Why dive in if you resist it so you ask? It's like not going to that god awful high school party that the tacky cheerleader hosted at her house. More than anything you hated going, but not to go meant that you were left out of the conversation and being left out of the conversation is death in social media. I was one of the rare ones who was found at the football parties, the artist parties, the late night on the rock parties and the druggie parties and there was very little overlap between the four. But man, did I have perspective because of it.
People had their communities just like they do online today and even though there is always some overlap, you pick a tribe along the way and there you stay. Choosing more than one tribe makes you a great observer of behavior, a great marketer and a great curator but it also means you may not be quite as immersed as those who only choose one and have no interest getting to know or understand another.
In spending hours on Google+ observing behavior of a few of my tribes, one of the things I have noticed is an obvious one: the overlap in "friends and contacts" between people I've known for over ten years is larger and our social graph tends to be more alike despite the fact that our tastes and jobs are very different and have even changed along the way.
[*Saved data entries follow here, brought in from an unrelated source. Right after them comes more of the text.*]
* ScCrB4 (Pbam): r2SCAN calculated density 4.32 g/cm^3, formation energy ΔEcp relative to the most competing phases -56 meV atom⁻¹, energy of cohesion 6.12 eV per atom, DOS at EF 0.04 per eV per atom
* monoclinic ReMn3O6 (#7): r2SCAN atomic volume 11 Å3/atom
* cubic InPd (#221), neutral Pd vacancy, under palladium-rich conditions: PBEsol ΔEf 0.9 eV
* cubic HfCa6O8 (#225), Sr interstitial: r2SCAN, against HSE06's band edges depth of the donor charge transition level from the CBM 0.04 eV, depth ΔE of the deepest defect level from the closer of Ec and Ev 0.24 eV
* triclinic Zn8HgMg15Se16S8 (#1): r2SCANh atomic volume 24 Å3/atom
* orthorhombic Nb2B3 (#63), dilute Al solute: r2SCAN ΔH_sol(Al on B site) 2.31 eV, solution energy of Al on the B site at saturation 2.55 eV, Al_B defect relaxation volume ΔV_rel 9.9 Å³
* orthorhombic NbSrO3 (#62), F interstitial: r2SCAN single-atom fluorine binding energy in the host 3.21 eV, lattice volume expansion due to a single fluorine interstitial 2.7 Å³, Δμ_tot of the cell upon incorporation of a single F atom 0.00 μ_B
* monoclinic Be2Si2As3P (#5): r2SCAN atomic volume 18 Å3/atom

The other thing that I noticed is just how fragmented my networks are, something you can see within Facebook, but it's not as visually obvious as it is inside Google+. And, despite how many people I know around the world, Google+ even in its early days is a reminder how many people I don't know, which left me thinking about something I refer to a lot lately: "we don't know what we don't know."
It could be interesting to try a new exercise: join a new tribe, one which has an entirely new set of contacts from any of your former tribes just to see what it feels, looks and tastes like. If you're an artist, choose science contacts, if you're an academic, choose business management ones...(only). Try to play in and engage with that tribe for awhile to see what kind of data you get, the unique distinctions you pick up along the way and what your own contributions and perspectives mean within the textures of a whole new world, a whole new tribe. I digress, but it's something to think about...
I'm putting on my anthropology and sociologist hat on, the results of which would be nothing short of eye candy for someone like me who has lived in 11 countries and thrives on learning new shit from diverse cultures.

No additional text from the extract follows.